There was not any such patch for this, and it would be totally unnecessary to make one. Just let us know what the incorrect ones are and we'll fix the configuration.
Are you maybe thinking of the patch for something totally different which
tries
to guess the visitor's language variant and change the lang attribute based
on it?
For Example: For Simple English Wikipedia, it's show the lang tag as "simple" which do not exists neither ISO639 nor IANA language tag tag. For 'Simple English', the lang code should be "en" (English).
And for Traditional Chinese readers reads a Traditional Chinese webpage, it's supposed to read a page using the Traditional Chinese font. However this does not apply to Wikipedia (and various wiki site running MediaWiki). As the Chinese Wikipedia (and various Chinese based wiki sites that running MediaWiki) has been introduced the LanguageConverter class. The lang tag is "zh" (Chinese). It's not the problem for the Simplified Chinese readers while the (major) browsers will using the Simplified Chinese fonts. However, it's having a problem for Traditional Chinese readers to reading the Chinese context using a Simplified Chinese font.
As your opinion mentioned, to use the language variant to determine the language code that the user is using, it's quite impossible to determine the lang tag by languge variant. Since currently many users in Chinese Wikipedia sets to disable the language variant by default because the Chinese words conversion cause much problems currently have. (This is the main point of the issue) Including me, I'am also using a Traditional Chinese (UI language = zh- hk) interface language and _without enable_ any of language variants (Variant = zh). So as the patch I've submitted, it's not to determine the lang tag only by the language variant, but checks with both interface language and $wgContLanguageCode (Global interface language).
So summarising my statement above, I've suggested to adding a new attribute to assign the lang tag correctly, by using arrays, or something like to provides a similar functionally. For example:
Language code | Language tag -------------------------+---------------------------------------------- en | en de | de simple (Simple English) | en zh-cn | zh-cn <= originally supposed to be zh-hans (R1) zh-sg | zh-sg <= originally supposed to be zh-hans (R1) zh-tw | zh-hant zh-hk | zh-hant zh-mo | zh-hant zh-min-nan | zh-hant <= (R2) zh-yue | zh-hant <= (R2)

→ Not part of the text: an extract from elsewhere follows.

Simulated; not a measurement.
{"formula": "Ra2AmS6", "space_group": "P4_2/nmc", "property": "electric field gradients and quadrupole couplings", "method": {"name": "r²SCAN+rVV10", "program": "dft", "known_error": "In our tests on 74 crystals, none a known magnet or with a U, 83 quadrupole couplings lay typically 10% from the measured ones, but small ones can be far off, and in four salts with nearly degenerate d orbitals Fe's Mössbauer splittings were mostly 1.6 to 3 times too large."}, "notes": ["The gradients are for atoms at rest. Vzz is the tensor's principal value of largest size. A coupling is the size of eQVzz/h, for the isotope's tabulated quadrupole moment Q (Stone, IAEA, INDC(NDS)-0833, 2021). A site's number counts its element's sites in the structure's order.", "Spin–orbit coupling is left out, which can move the gradients at and beside Am. In our tests it moved some heavy elements' by next to nothing, and Bi's in Bi₂Se₃ by over half.", "We haven't compared a gradient at Ra with measurement, so the known error doesn't cover it.", "The gradients are those of the magnetic state, whose order, uneven filling of the orbitals or slight distortion can give a site a gradient or an asymmetry that the structure's symmetry forbids. Where it makes a site's atoms differ, the largest is given. An NQR line leaves out the hyperfine field of that order, which would split it.", "The remaining notes are on the crystal's structure and ground state.", "Nearly all the compounds of Am and Ra from which the hull is built are copies of like elements' compounds, so a missing competing phase is likelier than usual.", "A partly filled 5f shell has several states in r²SCAN, and a calculation can end in one that is up to 0.1 eV per atom above the lowest, with another gap and another ranking of the magnetic orders. In our tests against measurement, r²SCAN bound trivalent americium too weakly, by about 0.8 eV for each Am atom, and tetravalent by 0.4. So it can make americium divalent where it really isn't.", "The ground state's moments on americium are the spins alone, without the orbital moments that spin–orbit coupling brings. In trivalent americium, the usual kind, the orbital moment cancels the spin, so americium may really have no moment.", "r²SCAN puts the filled 5f levels of americium too high and the empty ones too low, so the real gap may be much wider than r²SCAN's.", "The ground state's two gaps alone don't show whether spin–orbit coupling has inverted the bands.", "r²SCAN+rVV10 can choose the wrong magnetic order, or give one to a crystal that really has none."], "caution": "The crystal's structure or ground state is in some doubt; see the notes after the results.", "structure": {"origin_choice": 2, "cell": {"a": 5.514, "c": 16.05}, "sites": [["Ra", "4c", 0.75, 0.25, 0.1185], ["Am", "2a", 0.75, 0.25, 0.75], ["S", "4d", 0.25, 0.25, 0.2332], ["S", "8g", 0.25, 0.5629, 0.4163]], "relaxed_in": "r²SCAN+rVV10", "starting_structure": "a guess, made by putting other elements into another crystal's structure, with its cell estimated from like compounds, by learned potentials and a fit to DFT's volumes"}, "values": {"sites": {"Ra": {"Vzz_1e21_V_per_m2": 14.2, "asymmetry": 0.06}, "Am": {"Vzz_1e21_V_per_m2": null}, "S1": {"Vzz_1e21_V_per_m2": -1.48, "asymmetry": 0.09, "Vzz_axis": "at right angles to c", "isotope": "33S", "quadrupole_coupling_size_MHz": 2.49, "highest_NQR_line_MHz": 1.24}, "S2": {"Vzz_1e21_V_per_m2": 24.6, "asymmetry": 0.41, "Vzz_axis": "at right angles to c (towards a neighbouring S)", "isotope": "33S", "quadrupole_coupling_size_MHz": 41.3, "highest_NQR_line_MHz": 21.2}}}, "ground_state": {"method": "r²SCAN+rVV10", "program": "dft", "energy_above_hull_meV_per_atom": 17, "magnetic_order": "ferromagnetic", "kind_of_order_is_decided_in_this_method": false}, "notes_on_the_results": {"notes": ["In 10²¹ V/m², Vzz comes out as +16.3 (asymmetry 0.00) at Am. That isn't given as a value, since the f shell may be partly filled, and this calculation can't be relied on for which of its orbitals are filled.", "By Löwdin's projections, S1's p orbital along the axis of Vzz holds 1.58 electrons, and the two across it 1.52 each on average; S2's p orbital along the axis of Vzz holds 1.05 electrons, and the two across it 1.67 each on average. These counts move charge from anions to cations, so they compare only between sites with like neighbours, and to about 0.03 electron. In our tests such counts followed large changes of a gradient, but not always those of about 10%.", "The remaining notes are on the crystal's structure and ground state.", "The magnetic order is undecided, since the lowest states are too close to rank with confidence."]}, "run_times": {"this_property": ["r²SCAN+rVV10 single point with electric field gradients (18 atoms, 100 k-points, spin-polarised): 46 s on 16 vCPUs (Intel Xeon).", "r²SCAN+rVV10 single point (18 atoms, 100 k-points, spin-polarised): 56 s on 16 vCPUs (Intel Xeon).", "Together these used 27 vCPU-minutes."]}}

*Remarks: 1. The tags is used as zh-cn/zh-sg instead of zh-hans for browsers compatibility (likely IE6 will misunderstand the zh-hans lang tag). 2. The tags is used as zh-hant instead of zh-min-nan/zh-yue browsers compatibility (likely both IE/Firefox will misunderstand both zh-min-nan and zh-yue lang tag).
For that table about is about to construct a lang tag mapping against various languages.
And after this kind of language mapping is done, it's need to modify the OutputPage.php (for older skins) and Monobook.php (for newer skins) to output the <html xml:lang"XXX" lang="XXX"> correctly ("XXX" is the correct lang code instead using the $wgContLanguageCode directly) to address this issue.
Hope my information I've proveded would help you to ongoing and addressing this kind of issue more smoothly. :)
regards Shinjiman